Posted: September 26, 2021 at 4:54 am

Sir Gawain and the Green Knight was required reading for literature undergraduates 40 years ago, and it has stayed with me ever since, though nowadays I seldom return to the original Middle English. Thats laziness, and it deprives me of some of the best alliterative poetry in English. But what translations do give is the story, which has everything necessary for a good novel: a perfectly-formed plot, a protagonist with a tormented inner life, stirring action with neatly counter-pointed violence and sex, startling metaphors and superb natural description. Gawains winter journey and the hunting sequences in the snow-bound forest remind us that nature, in the 14th century, was not the object of nostalgic quest, but simply the world as it was: beautiful, dangerous, uncomfortable and Other. The poem also carries a trailing weight of symbolism that you can drag as far as you like into the realms of Celtic myth and pagan pantheism. Green Men, fertility rituals, nature spirits and shamanic games have enjoyed a comeback since my dusty undergraduate days.
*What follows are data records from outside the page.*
oP10-CrB4(100) on top of hexagonal ZrB2(10-11) by ML-r2SCAN+rVV10 (remark: this method failed a lab check) => work of interfacial separation 4.6 J/m²
Ge23Sb25Se19Te33 glass by ML-r2SCAN+D3 (remark: a learned potential made the glass) => ΔE_form 0.0 eV/atom
amorphous C84Si11Y5 oxynitride with 39% N by ML-r2SCAN with HSE06's shift (remark: a learned potential made the glass; this method failed a lab check) => estimated Tauc gap 3.8 eV
NaSr2Al(CN2)4 (space group C2/c, No. 15) by ML-r²SCAN (remark: without LO-TO splitting) => highest optical phonon frequency at Γ 2231 cm-1
CuAu(101) on LaInO3(100) (orthorhombic perovskite structure) by ML-r2SCAN+rVV10 with HSE06 band edges => n-type Schottky barrier height 1.8 eV
BiMnNpO6 (space group P-31c, No. 163) by ML-r2SCAN+U (remark: without LO-TO splitting) => highest optical phonon frequency at Γ 683 cm-1
Ti0.61Y0.26Zr0.13O1.87 glass by ML-r2SCAN+rVV10 (remark: a learned potential made the glass) => Young's modulus 125 GPa
Ta5As4–GaN(000-1) interface by ML-r2SCAN with HSE06 band edges (remark: this method failed a lab check) => n-type Schottky barrier height 0.9 eV
NbNi3–Si(001) interface, with Sb segregated at the interface by ML-r2SCAN with HSE06 band edges (remark: this method failed a lab check) => n-type Schottky barrier height 0.4 eV
BaLaCuTeSe2 (space group Cmcm), Ga on La's site by ML-r2SCAN+rVV10 with HSE06 band edges (remark: further charges may be stable) => (+/0) level relative to the valence band maximum 0.1 eV
Ba4AsI5 (space group C2/m) by ML-r2SCAN+rVV10 => estimated electronic band gap 1.9 eV
orthorhombic P2O5(100) on top of tetragonal CdSnP2(110) by ML-r2SCAN+rVV10 (remark: this method failed a lab check) => work of interfacial separation 0.2 J/m²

Task: estimate the ML-DFT-r2SCAN result for tetragonal F$_{2}$Ni$_{6}$O$_{5}$ (space group I-4m2, No. 119).
Answer: high-frequency dielectric constant ε$_{∞}$ (r2SCAN) 4.66

Q: What does ML-r2SCAN+rVV10 with HSE06 band edges give for a Cd (10-10) contact to 1L-PtSe$_{2}$ (remark: this method failed a lab check)?
A: The n-type SBH is 0.68 eV.

Task: estimate the ML-DFT-PBEsol result for monoclinic CaIr$_{5}$Pt$_{3}$Sc$_{6}$ (space group C2/m, No. 12).
Answer: bulk modulus B 151 GPa

Q: What does an ML model of a dielectric-dependent hybrid with spin–orbit coupling give for a Ba$_{0.5}$Ca$_{0.5}$HfO$_{3}$/KTaO$_{3}$ heterostructure, pseudomorphic on BaZr$_{0.25}$Ge$_{0.75}$O$_{3}$(001) (remark: this method failed a lab check)?
A: The valence band offset of Ba$_{0.5}$Ca$_{0.5}$HfO$_{3}$ with respect to KTaO$_{3}$ is -0.18 eV.

Task: estimate the ML-r2SCAN+rVV10 result for the LaPd$_{3}$ (111) (Pm-3m)/SnSe$_{2}$ (0001) (P-3m1) interface (remark: this method failed a lab check).
Answer: work of separation W$_{sep}$ 1.59 J m-2

Q: What does ML-DFT-r2SCAN give for amorphous Ge9Se73Te18 (remark: a learned potential made the glass)?
A: The static relative permittivity ε$_{r}$ is 12.7.

Task: estimate the ML-DFT-r2SCAN result for tetragonal Mg$_{2}$Pt$_{9}$V(311) surface (space group P4/mmm, No. 123).
Answer: specific surface energy 1.94 J m-2

Q: What does ML-HSE06 with spin–orbit coupling give for In0.5Al0.5As/Hg0.6875Cd0.3125S on InP(110) (remark: this method failed a lab check)?
A: The conduction band offset of Hg$_{0.6875}$Cd$_{0.3125}$S with respect to In$_{0.5}$Al$_{0.5}$As is -1.06 eV.

Q: What does ML-DFT-r2SCAN give for orthorhombic AlCrCu$_{2}$V (space group Amm2, No. 38)?
A: The bare plasma frequency ω$_{pl}$ is 2.66 eV.

Q: What does ML-r2SCAN with HSE06's shift give for a-GaGeTeSe (atomic ratio Ga:Ge:Te:Se = 37:34:13:16) (remark: a learned potential made the glass; this method failed a lab check)?
A: The predicted Tauc-plot optical bandgap is 0.75 eV.

Q: What does ML-DFT-r2SCAN give for trigonal BeF$_{16}$Pb$_{2}$Tl$_{6}$Zn$_{3}$ (space group P-3m1, No. 164) (remark: without LO-TO splitting)?
A: The maximum zone-center phonon frequency (no LO-TO splitting) is 634 1/cm.

Q: What does ML-r2SCAN+rVV10 with HSE06 band edges give for LaAsTe (001) (Pnma) on a SiC (110) (F-43m) substrate, coincidence cell 2?
A: The valence band offset of LaAsTe with respect to SiC is 1.49 eV.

Values estimated by a neural network for materials that may not exist (not calculations):

crystal  space group  case  functional  remark  result
BaCa2O3  P3  interstitial Ba, in the growth that favours it most  ML-r2SCAN with HSE06 band edges  further charges may be stable  ΔHf (EF = E_VBM + Eg/2) 3.57 eV
crystalline Ni3Pt gate on Al2O3  -  -  ML-r2SCAN meta-GGA  a learned potential made the glass; this method failed a lab check  Φm,eff 5.00 eV
In0.0625Ga0.9375P/ZnSe0.6875Te0.3125 on Si(001)  -  -  ML-HSE06 + SOC  this method failed a lab check  valence-band edge of the first layer above that of the second layer -0.29 eV
interface between W2B and AlAs (110)  -  -  ML-r2SCAN meta-GGA  -  interface energy 2.18 J/m²
orthorhombic Mo2C (010) covered by hexagonal Ti (0001)  -  -  ML-r2SCAN+rVV10  this method failed a lab check  ideal work of separation (W_sep) 5.70 J/m²
BaTiSe3  Pnma, no. 62  -  ML-r2SCAN meta-GGA  -  estimated electronic band gap 0.07 eV
amorphous Ni43W41La16 oxide  -  -  ML-r2SCAN+rVV10  a learned potential made the glass  mass density (ρ) 6.17 g/cm³
interface between Cu2Sb and Ge (111)  -  -  ML-r2SCAN with HSE06 band edges  this method failed a lab check  Schottky barrier to the conduction band 0.58 eV
Ca0.5Pb0.5HfO3–KNbO3 heterointerface (substrate: PbSnO3(001))  -  -  an ML model of a dielectric-dependent hybrid + SOC  this method failed a lab check  conduction-band edge of the second layer above that of the first layer -2.40 eV
Si29C31  Cm, no. 8  -  ML-r2SCAN meta-GGA  -  hole effective mass 0.87 mₑ
GeSbAuSe3  P21/m  -  ML-r2SCAN+rVV10  -  hole effective mass 0.40 mₑ
amorphous Fe71B13Nb16  -  -  ML-r2SCAN meta-GGA  a learned potential made the glass  mass density (ρ) 7.72 g/cm³
BaTi2O5  Pnma  Mn on Ti's site  ML-r2SCAN with HSE06 band edges  further charges may be stable  (+1/0) charge transition level above the VBM 1.41 eV
CMoNiPd2  R3m, no. 160  -  ML-r2SCAN meta-GGA  -  ΔHf 0.02 eV/atom
YTaO4  C2/c  -  ML-r2SCAN meta-GGA  -  electron effective mass m* 1.64 mₑ
Ti6TaIn(0001) surface  R-3m, no. 166  -  ML-RPBE  -  CH3 adsorption energy using the revised PBE functional of Hammer, Hansen and Nørskov -0.15 eV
Machine-learning estimates for known or invented materials (not simulated directly).

We ran ML-r2SCAN meta-GGA on a (112̄1)-oriented OsNb₃Mg₂ surface (space group #194) and found that its surface energy is 1.9 J/m².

Crystal, Symmetry, Functional, Stiffness coefficient c44 [GPa]
Mn4V5SiP5, Immm, ML-r2SCAN, 106.4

Estimates, from a fitted model

Columns: ML-estimated C11 [GPa]; ML-estimated incompressibility [GPa]
BaF3K is 77 40.1
Ce2SbBr3 is 71 36.5
Al2Na4O5 is 120 71
Ge3O is 110 54
AlIn is 74 54
Mn3Al2(GeO4)3 is 290 172
AgCr0.5La0.5O2 is 170 117
Ca9InN4P3 is 130 67
Tb0.72Eu1.28Ti2O7 is 320 196
MnFe3 is 190 141
Ni3Si3Te12Y2 is 69 34.6
BaCdSn is 77 33.9
DyMo15W3 is 390 251
Cu0.98B0.02 is 180 145
Na0.3Ag0.7I is 23 16.2
Ge0.721Mn0.309O [Fm-3m] is 110 65
SeF6 is 9 6.9
K3Rh2F9 is 74 39.4
Ca0.94Zn0.06O is 220 114
CsAg0.9Pd0.1 is 17 8.9
V3.2Ru9.8 is 390 265
Mg0.97Mn0.03O2H2 [P-3m1] is 160 41.3
Al14As8BiSb7 is 100 65
Ce0.27Y0.73 is 56 35.1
Approximate values from a learned model for real and hypothetical materials.

Formula & Space group & System & Functional & Remark & Result \\
\hline
a-W0.51S0.49 & - & - & ML-r2SCAN & a learned potential made the glass & static dielectric constant 15.6 \\
YSc2ZrAs4 & P2/m, #10 & neutral scandium vacancy defect (Vac_Sc), Sc-rich regime & ML-r2SCAN & - & formation energy 4.40 eV \\
Ag2BeSiS4 & P21 & - & ML-HSE06 & - & formation energy -0.65 eV/atom \\
amorphous Sb91Al9 oxide & - & - & ML-r2SCAN & a learned potential made the glass & predicted gap with tail states 2.39 eV \\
Task: estimate the ML-r2SCAN result for Ca1 Mg1 O2 in Fdd2, No. 43.
Answer: formation energy -2.95 eV per atom

Q: What does ML-r2SCAN give for Cd1 Ni4 Pr1 in F-43m, No. 216?
A: The formation energy is -0.22 eV per atom.

Task: estimate the ML-r2SCAN result for Ba1 Ca1 Ga6 La2 O14 in Cmm2, No. 35.
Answer: formation energy -2.68 eV per atom

Q: What does ML-r²SCAN+rVV10 give for C13H14ClN5 in P-1?
A: The formation energy is -0.02 eV per atom.

Task: estimate the ML-r2SCAN result for Cr1 Ta4 Ti3 Zr6 in Cc, No. 9.
Answer: formation energy 0.09 eV per atom

Task: estimate the ML-r²SCAN+U result for SrMnSi4O10 in P4/ncc.
Answer: formation energy -3.06 eV per atom

Task: estimate the ML-r2SCAN result for Ga2 La2 Ni4 Sr1 in C2/m, No. 12.
Answer: formation energy -0.41 eV per atom

Task: estimate the ML-r²SCAN+U result for Ca15 Mg5 O24 Te4 in Cm, No. 8.
Answer: formation energy -2.71 eV per atom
Predictions of a model fitted to DFT for known or invented materials.

Calculations on TiNb2Fe3C6 (Immm) with ML-r²SCAN yield a formation energy of -0.18 eV/atom.

With an ML model of a dielectric-dependent hybrid + SOC, we obtain for β-Al₀.₅In₀.₂₅Ga₁.₂₅O₃/β-AlGaO₃ grown on β-Al₀.₇₅In₀.₂₅GaO₃(001) (remark: this method failed a lab check) a hole barrier from the first layer into the second of 0.17 eV.

Calculations on the (11-21) surface of Ba3Au2In3 (P-62m) with an ML model of the study of adsorption in HSE06 (starting from r2SCAN's structures) yield an adsorption energy of H by HSE06 of -0.22 eV.

With ML-r²SCAN, we obtain for CsLiSe (P4/nmm) an electronic permittivity of 3.97.

With ML-r²SCAN, we obtain for a-Sr₀.₄₇Si₀.₃₄Al₀.₁₃Ti₀.₀₆O₁.₄₇ (remark: a learned potential made the glass) a formation energy of -3.20 eV/atom.

With ML-r²SCAN, we obtain for Mg₅Ba₂Sn (I4/mcm) a formation energy of -0.22 eV/atom.

With ML-r²SCAN, we obtain for a-In₀.₄₅Sn₀.₂₉Zn₀.₂₆Ox (remark: a learned potential made the glass) a static dielectric constant of 15.4.

Calculations on a MnGa₂Si₃(100) slab (Pbcn) with ML-r²SCAN yield a work function of 4.60 eV.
Values estimated by a neural network for materials that may not exist:

With ML-r2SCAN+rVV10, we obtain for C15H19CoO (space group P-1) a m_e* of 11.7 m₀.
With ML-r2SCAN+U, we obtain for Lu(IO3)3 (space group P21/c) a m_e* of 2.32 m₀.
With ML-r2SCAN, we obtain for CeCdZr3N6 (space group Cmc21) a m_e* of 7.4 m₀.
Calculations on Ca3(AlO3)2 (space group Pnnm) with ML-r2SCAN+U yield a m_e* of 0.52 m₀.
Calculations on triclinic K2Mo4O13 with ML-r2SCAN yield a m_e* of 11.3 m₀.
Calculations on C6H7BrN2O3Ti (space group P21/c) with ML-r2SCAN+rVV10 yield a m_e* of 8.9 m₀.
Calculations on C9H9F3 (space group P-1) with ML-r2SCAN+rVV10 yield a m_e* of 3.3 m₀.
With ML-r2SCAN, we obtain for AgSb(VO4)2 (space group P-3) a m_e* of 2.51 m₀.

Estimates from a network trained on simulations:

Hf-Nb-Al-Fe compound Hf7NbAl6Fe in P2/c, no. 13 / ML-r²SCAN / G: 71 GPa
C8H8F2 in P21/c / ML-r2SCAN+rVV10 / G: 5.5 GPa
In2As2Te in R-3m, no. 166 / ML-r2SCAN+rVV10 / G: 20.3 GPa
Ba-Au-In compound BaAu10In in Pmmm, no. 47 / ML-r²SCAN / G: 20.4 GPa
Zn2SiO4 in C2/c, no. 15 / ML-r²SCAN / G: 38.1 GPa
magnesium zirconium nitride MgZrN2 in R-3m, no. 166 / ML-r²SCAN / G: 133 GPa
CrCs2AsSeS4 in Pnma, no. 62 / ML-r2SCAN+rVV10 / G: 9.5 GPa
manganese sulfide Mn2S in Pnnm, no. 58 / ML-r²SCAN / G: 39.6 GPa
gallium cobalt sulfide GaCo3S6 in R3, no. 146 / ML-r2SCAN+U / G: 72 GPa
potassium zirconium oxide K4ZrO4 in P-1, no. 2 / ML-r²SCAN / G: 14.3 GPa
Ga-Sc-Pt-Cu compound GaScPtCu in Amm2, no. 38 / ML-r²SCAN / G: 50 GPa
Rb2WO6Te in R3m, no. 160 / ML-r²SCAN / G: 19.7 GPa
Ti3Sc2CN4 in P-42m, no. 111 / ML-r²SCAN / G: 191 GPa
SrIr2AsGa in P4/nmm, no. 129 / ML-r²SCAN / G: 53 GPa
Cs-Pt-Al compound CsPt2Al2 in P4_1, no. 76 / ML-r²SCAN / G: 18.8 GPa
Zr2CoC2 in C2/c / ML-PBEsol / G: 108 GPa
Learned estimates of DFT results for materials that may not exist (not simulated directly)

compound & symmetry & case & functional & lattice thermal conductivity (kL) [W m-1 K-1] \\
\hline
Cd3Te2Se & P3m1 & T/K = 300 & ML-r2SCAN+rVV10 & 3.40 \\
Zn2Sr2Sb2O & P6_3/mmc & T/K = 300 & ML-r2SCAN+rVV10 & 3.56 \\
CaPdO3 & Cmcm & at 300 K & ML-r2SCAN meta-GGA & 25.4 \\
K2Mg6Te6S3 & P213 & at 300 K & ML-r2SCAN+rVV10 & 0.64 \\
Ca2Mo3O8 & P63mc & at 300 K & ML-r2SCAN+U & 6.4 \\
NaPS2 & P21/c & at 300 K & ML-r2SCAN meta-GGA & 1.40 \\
Ba3Sb2O9 & R-3c & T/K = 300 & ML-r2SCAN meta-GGA & 1.45 \\
Tb4Rb3Sb3S12 & P2_1 & T/K = 300 & ML-r2SCAN+rVV10 & 0.79 \\
In2Sc7As3N6 & Cmm2 & T/K = 300 & ML-r2SCAN meta-GGA & 4.3 \\
Cu2SiS2Se & Cmc2_1 & T/K = 300 & ML-r2SCAN meta-GGA & 4.9 \\
BaSeF6 & P1 & T/K = 300 & ML-r2SCAN+U & 0.86 \\
Ga2P3O9Br3 & P63/m & at 300 K & ML-r2SCAN meta-GGA & 1.31 \\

Output of a DFT surrogate for known or invented materials (not first-principles results):

[ML-r²SCAN] Y2NO [R-3m]: resistivity ρ at 300 K = 15.9 uOhm cm
[ML-HSE06] MgBeSe2 [#122], interstitial beryllium (remark: further charges may be stable): ε(0/1-) − Ev = 3.45 eV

Estimates, from a fitted model

# ML-estimated volume per atom [Å³]; ML-estimated Debye temperature [K]; ML-estimated highest optical phonon frequency [wavenumbers]; ML-estimated incompressibility [GPa]; ML-estimated melting point [K]
Mo2NaK2ClO7 (P2_1/c) | 17.97, 270, 939, 28.4, 987
Rh4PrP12 | 15.65, 500, 474, 164, 1665
SrMgV2O7 | 13.23, 430, 984, 67, 1315
CrH7C5S2 | 11.48, 260, 3025, 12.0, 482
ZrBaGeO5 | 15.01, 410, 866, 95, 1930
W2Pt3Se4Br8O2 | 26.4, 130, 693, 19.0, 663
SbTe | 31.7, 170, 159, 38.0, 846
NaLiTe0.9S0.1 | 24.4, 250, 338, 25.6, 1108
TiB1.4Ni0.6 | 9.78, 790, 750, 227, 2232
Pd3PbZn2O6 | 12.74, 300, 634, 116, 1374
RuH6C6F | 10.13, 270, 3276, 13.6, 494
NaDySb2 | 27.2, 210, 182, 43.5, 1349
Gd2SiO4CN2 | 12.78, 410, 1634, 110, 1713
LiAuCa3 | 29.6, 210, 274, 29.9, 912
Ba2Ge2H10O11 | 10.75, 350, 2993, 39.9, 845
H6ZnC2NClO | 10.42, 310, 3186, 19.2, 514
At the ML-r2SCAN+rVV10 with HSE06 band edges level, KPrO₂(101̄4)/CaP(101̄0) (remark: 4f levels left out) shows a ΔEc (film relative to the substrate) of 0.9 eV.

Estimates, from a fitted model

# ML-estimated formation enthalpy [eV/atom]; ML-estimated rigidity modulus [GPa]
Ag2 Fe1 Se4 Sn1: -0.31 14.7
Sm2SF4: -3.9 48.4
MnPt2: -0.41 94
Lu1 Si3: -0.38 60
O25Si9: -2.2 22.9
Cd1 O4 Y2: -3.2 51
Cl1 Cr1 In1 O4: -1.7 17.2
As2Na: -0.32 12.7
In2 O11 Re4: -1.7 86
LiGdH4: -0.58 41.9
Au1 Bi1 Ni2: 0.00 30.6
Br6 Cd1 K4: -1.8 7.7
K2SiSe3: -1.2 8.0
Im-3 Ba0.85Te0.1As11.9Ir4: -0.55 71
Gd2 O5 Ti1: -3.7 65
Au3 S2: -0.02 8.7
Surrogate-model predictions for real and hypothetical materials:

Calculations on the Cd impurity in Cu at T = 500 K with ML-r²SCAN yield a Gibbs free energy of grain boundary segregation of -0.51 eV.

Nb6RhCu [P-6c2], (0001) surface | an ML model of the study of adsorption in HSE06+D4 (starting from r²SCAN's structures) | adsorption energy of Cl by HSE06+D4: -2.72 eV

A fitted model's guesses for real and hypothetical materials (not first-principles results):

SrLa2O4 [R-3m] | ML-r2SCAN+rVV10 | magnetic moment: 0.00 μB per atom
MgCu2GeTe4 [I-4] | ML-HSE06+D3 | magnetic moment: 0.00 μB per atom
Approximate values from a learned model for real and hypothetical materials (not simulated directly).

| formula | space group | method | luminous transmittance T_lum for a 10 nm thin film [%] |
|---|---|---|---|
| calcium indium copper antimonide (CaInCuSb) | C2/m | ML-r2SCAN | 21.5 |
| La2MgSn5 | I4/mmm | ML-r2SCAN | 21.9 |
| thallium lithium zinc phosphide (TlLi5ZnP2) | P4/mmm | ML-r2SCAN | 49.6 |
| zirconium zinc platinum arsenide (Zr2ZnPt3As4) | P-4m2 | ML-r2SCAN | 21.4 |
| Al14Zn21Cu5 intermetallic | P6_322 | ML-r2SCAN | 10.4 |
| CaIn4Ga2 intermetallic | Cmmm | ML-r2SCAN | 14.3 |
| Mn17Ru12 intermetallic | C2/c | ML-r2SCAN | 13.6 |
| ZnIn2Ga3 intermetallic | Cm | ML-r2SCAN | 9.5 |
| LaTi2IrRh intermetallic | P-3 | ML-r2SCAN | 24.5 |
| Ba3Zr2In4 intermetallic | C2/m | ML-r2SCAN | 28.8 |
| Al7Ga14Sb15 | P-4m2 | ML-r2SCAN | 23.5 |
| NiBa4GeSi2 | C2/m | ML-r2SCAN | 36.5 |
| barium silver indium carbide (BaAgInC2) | I-4m2 | ML-r2SCAN | 46.4 |
| Zr3AlC | P63/mcm | ML-r2SCAN | 26.4 |
| V2MoAl intermetallic | P4/mmm | ML-r2SCAN | 13.9 |
| Au8In3Nb2MgTm3 | C2/m | ML-r2SCAN | 24.3 |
Task: estimate the ML-r²SCANh, of the electrons alone, at long wavelengths result for Cu4Fe2In3S6Th3 [Pbcm].
Answer: birefringence 0.319

Task: estimate the ML-HSE06 hybrid DFT result for YGa7N8 (yttrium gallium nitride) [Cm].
Answer: birefringence 0.031

Q: What does ML-HSE06 hybrid DFT give for Sr2LuAlS5 (strontium lutetium aluminum sulfide) [C2/c]?
A: The birefringence is 0.045.

Task: estimate the ML-r2SCAN meta-GGA result for Cd2Zn2Ta2O9 (cadmium zinc tantalum oxide) [P-3c1].
Answer: birefringence 0.089

Task: estimate the ML-r²SCAN and r²SCAN+rVV10 result for CrCsP2Se7 [P-1].
Answer: birefringence 0.501

Q: What does ML-r²SCAN+U and HSE06 give for CsNiCl3 (cesium nickel chloride) [P6_3/mmc]?
A: The birefringence is 0.086.

Q: What does ML-r²SCAN+U and HSE06 give for AlBe2GaO8Ti2 [I-4m2]?
A: The birefringence is 0.056.

Task: estimate the ML-HSE06, on the structure from r²SCAN+U, of the electrons alone, at long wavelengths result for VCu3AgP4O14 [Pm].
Answer: birefringence 0.121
Estimates from a network trained on simulations for materials that may not exist (not calculations)

We ran ML-r2SCAN meta-GGA on Ni6SiB (Pmc21) and found that its shear modulus is 79 GPa. We ran ML-r2SCAN with hybrid band edges on the Si0.9Al0.1O1.67N0.19/ML MoTe2 interface (remark: a learned potential made the glass; this method failed a lab check) and found that its electron barrier is 2.27 eV. We ran ML-r2SCAN+rVV10 with HSE06 band edges on a MoO3(100)/RuGe(110) heterostructure and found that its valence offset (film less substrate) is -2.61 eV. We ran ML-r2SCAN and r2SCAN+rVV10 on monoclinic In5S9Sc5Se6 (P2_1/c) and found that its static dielectric constant is 15.4. We ran ML-r2SCAN meta-GGA on the (11-20) facet of hexagonal Ca4NaO7Sb (P6_3mc) (from the bulk band edges) and found that its ionization potential is 4.36 eV. We ran ML-r2SCAN meta-GGA on triclinic Al5C2N3O15 (P1) and found that its shear modulus is 63 GPa. When a TaO2(100)/monoclinic Al2O3(100) Schottky contact is calculated with ML-r2SCAN+rVV10 with HSE06 band edges (remark: this method failed a lab check), the electron barrier is 2.43 eV. We ran ML-r2SCAN+rVV10 with HSE06 band edges on Re(0001)/La2O3(0001) and found that its electron barrier is 1.87 eV.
Crystal  Symmetry  Method  Result
BaSrNdInSe5  Fmmm  ML-DFT (r2SCAN)  shear modulus 22.8 GPa
R-3m Ba2PCl(10-14) on Pnma ScAlO3(001)  -  ML-r²SCAN+rVV10 with HSE06 band edges  valence offset (film less substrate) 2.90 eV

FeCr2O4 (iron(II) chromite) (Ima2) by ML-r2SCAN+U shifted to the HSE06 gap → refractive index at 589 nm (along c) 2.30
Dy5Zr6BTe2S5 (C2/m) by ML-DFT-r2SCAN → interband ε2 (0.75 eV) 30.6
ZrTi6Re2B10C (Pm) by ML-DFT-r2SCAN → cohesive energy 6.89 eV/atom
NaBiSe2 (R-3m) by ML-r2SCAN shifted to the HSE06 gap → efficiency of an ideal solar cell 0.5 μm thick by direct absorption 17.0 %
ScHfP2 (P4/nmm) by ML-DFT-r2SCAN → reflectance (550 nm) 37.0 %
RhNi4Cu (Cmmm) by ML-DFT-r2SCAN → density 9.8 g/cm³
Na2FeRh3O7 (P63/mmc) by ML-r2SCAN+U → predicted gap slope with log volume -0.09 eV
In2Cu4Sn (Cmmm) by ML-DFT-r2SCAN → states at Fermi level 0.301 per eV per atom
Mn3CrP6Te2O24 (P1) by ML-DFT-HSE06 → refractive index 1.76
Y2GeSe (R-3m) by ML-DFT-r2SCAN → Poisson ratio 0.226
K4Co7(VO4)6 (Cm) by ML-r2SCAN+U shifted to the HSE06 gap → efficiency of an ideal solar cell 0.5 μm thick by direct absorption 1.1 %
TiNb5Zn2 (I4/mmm) by ML-DFT-r2SCAN → universal anisotropy index 0.60
Zr3Mg4Si4 (Imma) by ML-DFT-r2SCAN → reflectance (450 nm) 48.7 %
Zr4Ta2TiNb (Imm2) by ML-DFT-r2SCAN → elastic constant (C33) 168 GPa
AuZn(100) [Pm-3m] deposited on Ba3SnO(100) [Pm-3m], coincidence cell 2 by ML-r2SCAN+rVV10 → contact potential 1.99 eV
Ce6P5 (C2/m) by ML-DFT-r2SCAN → resistivity times mean free path 44.7 ×10⁻¹⁶ Ω m²
AuAl2 (purple gold) (I4/mmm) by ML-DFT-r2SCAN → vibrational free energy (600 K) -135 meV/atom
SiC(11−20) (4H structure)/Rh(111) interface by ML-r2SCAN+rVV10 (remark: this method failed a lab check) → work of adhesion (at most twice the metal's surface energy) 3.57 J/m²
PtNF (P21/c) by ML-DFT-HSE06 → predicted least direct gap with spin-orbit coupling 1.92 eV
Sr2Co(SiO3)2Cl2 (P21/c) by ML-DFT-HSE06 → reflectance below the gap 0.0676
Ti9Ag3Sb4Ru8 (C2/m) by ML-DFT-r2SCAN → reflectance (450 nm) 55.8 %
BaAu (Pnma) by ML-DFT-r2SCAN → vibrational free energy (298 K) -96 meV/atom
Mg2AsN3 (Cmc21) by ML-DFT-r2SCAN → strongest infrared line's intensity 996 km/mol
Ir3SbSi2 (P6/mmm) by ML-DFT-r2SCAN → unscreened plasma energy of free electrons 6.37 eV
# Values estimated by a neural network for known or invented materials

Nb1 O7 Sm3 (space group C222₁) / ML-DD-r2SCANH (remark: 4f levels left out) / predicted band gap: 5.2 eV
B2 Bi5 O12 (space group C2/m) / ML-HSE / predicted band gap: 0.0 eV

The poet takes three themes from folk-tale and weaves them into a seamless whole that far surpasses the sum of the disparate ingredients. First, the beheading game: the Green Knight appears on New Years Day and challenges King Arthurs knights to an exchange of blows. Gawain accepts, and strikes off the Green Knights head. Not a whit abashed, the Green Knight picks up his head, mounts his horse, and rides away. A year and a day later, Gawain treks into the wild forest to keep his part of the bargain. The beheading game is interwoven with a seduction game: three times the lady of Bertilaks mysterious castle makes a startlingly upfront proposal to Gawain ye ar welcum to my cors and twice he resists, but the third time... Its also an exchange of winnings story thrice Bertilak gives Gawain the animals he has killed in the days hunt, and thrice Gawain honourably passes on to his host the kisses he has received. All classic folk-tale motifs, but this is also (stretching a generic point just a little) a novel. Gawain is a modern, if to be modern is to suffer inner torment, to feel unsure and inadequate, to be torn between outmoded belief systems and desire to live, and love, while life and love are on offer. The poet makes a half-hearted attempt to keep the poem within the bounds of Arthurian romance: the chivalric ideal is upheld, because in the end the whole thing turns out to be - inevitably - the fault of a powerful old woman. When I was 19, Gawain was my undisputed hero of Sir Gawain and the Green Knight. Now I see a whole cast of troubled, resolute characters the lady, Bertilak, Morgan La Faye herself whose voices reach out from their 14th-century trappings of lost language and chivalric tale, and sound as clearly human today as ever they did.